AT&T has confirmed that it is entering the content delivery market in a bigger way, ending months of speculation about its plans. Here's an excerpt from Dan Rayburn at the Business of Online Video:
Since December, AT&T has been busy working on the build out and expects to spend between $70-$80 million on infrastructure this year. By the end of 2008, AT&T is aiming to have 400Gbps of capacity online, for all their content delivery services, which would increase their capacity by 4x what they have now. When completed, their content delivery services will be delivered from 32 nodes in 7 countries and they will be Adobe Flash Certified by year's end and will be supporting live and on-demand delivery for all the major formats.
AT&T has been expanding its data center network and now has 28 worldwide - 14 within the U.S. and 14 overseas.
Ryan Lawler at Contentinople notes that AT&T already offers streaming and caching services, but will be ramping up those services by adding content servers to network locations around the world. One analyst downgraded Akamai (AKAM), the CDN market leader, citing an assumed cost advantage for AT&T (T).

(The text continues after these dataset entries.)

Predictions of a model fitted to DFT (not calculations):

With ML-DFT-r2SCAN, we obtain for Al0.56Si0.44O0.878N0.561 glass (remark: a learned potential made the glass) a predicted electronic band gap taking tail states into account of 3.3 eV.
With ML-r²SCAN+D3, we obtain for Sb16Ge9Se75 glass (remark: a learned potential made the glass) a predicted Eg excluding tail states of 1.3 eV.
Calculations on amorphous Ge19Se38Te43 with ML-r²SCAN+D3 (remark: a learned potential made the glass) yield a predicted Eg excluding tail states of 1.2 eV.
Calculations on Si11Sb14Se48S27 glass with ML-r²SCAN+D3 (remark: a learned potential made the glass) yield a predicted Eg excluding tail states of 1.6 eV.
Calculations on Sr0.69Si0.31O0.797N0.342 glass with ML-DFT-r2SCAN (remark: a learned potential made the glass) yield a predicted electronic band gap taking tail states into account of 2.2 eV.
With ML-DFT-HSE06, we obtain for Ge24Si15Sb17Se36Te8 glass (remark: a learned potential made the glass) a predicted Eg excluding tail states of 1.7 eV.
With ML-DFT-r2SCAN, we obtain for amorphous Si78Ta14La8 oxide (remark: a learned potential made the glass) a predicted electronic band gap taking tail states into account of 4.2 eV.
With ML-DFT-HSE06, we obtain for 32.3La2O3–19.4Sc2O3–38.7SiO2–9.7Al2O3 glass (mol%) (remark: a learned potential made the glass) a predicted electronic band gap taking tail states into account of 5.5 eV.
With ML-DFT-HSE06, we obtain for amorphous Sb21Ga5Si47S27 (remark: a learned potential made the glass) a predicted Eg excluding tail states of 1.8 eV.
Calculations on Si0.51Ti0.37Sc0.12O1.34N0.4 glass with ML-DFT-r2SCAN (remark: a learned potential made the glass) yield a predicted electronic band gap taking tail states into account of 2.2 eV.
With ML-DFT-HSE06, we obtain for Sb24Ca22Si6Se48 glass (remark: a learned potential made the glass) a predicted Eg excluding tail states of 2.3 eV.
With ML-r²SCAN+D3, we obtain for Si13Te87 glass (remark: a learned potential made the glass) a predicted Eg excluding tail states of 1.0 eV.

A fitted model's guesses for real and hypothetical materials.

α-cristobalite-type SiO2 (001)–Li (110) interface by ML-r2SCAN+rVV10 with HSE06 band edges => E_c − E_F at the interface 2.1 eV
Ag(111) on KTaO3(110) (cubic perovskite structure) by ML-r2SCAN+rVV10 with HSE06 band edges => E_c − E_F at the interface -0.4 eV
Ag3KMn2O6 (P-1, #2) by ML-r2SCAN+U => estimated energy band gap 1.0 eV
CsGeI6Y (P312, #149), (0001) slab by ML-r2SCAN+rVV10 => surface formation energy 0.1 J/m^2
RbSc15Te16 (I41md, #109) by ML-r2SCAN meta-GGA => bulk modulus B_0 56 GPa
Cu2Zn (Fd-3m, #227) by ML-r2SCAN meta-GGA => estimated energy band gap 0.0 eV
At2Br (C2, #5) by ML-r2SCAN+rVV10 => enthalpy of formation -0.1 eV/atom
VGaAl2 (I-4m2) by ML-r2SCAN meta-GGA => ħω_p 1.3 eV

The cost advantage comes from AT&T owning its network, since Akamai leases capacity from carriers like, well, AT&T. Akamai, not surprisingly, disputes that owning a backbone network would be a built-in cost advantage. "AT&T and Level 3 claim their cost structure is lower, but I'd love to see the numbers," says David Belson, senior competitive analyst for Akamai. Belson claims Akamai has the upper hand, because its network serves files from within ISP networks, rather than traveling over backbone networks to reach end users.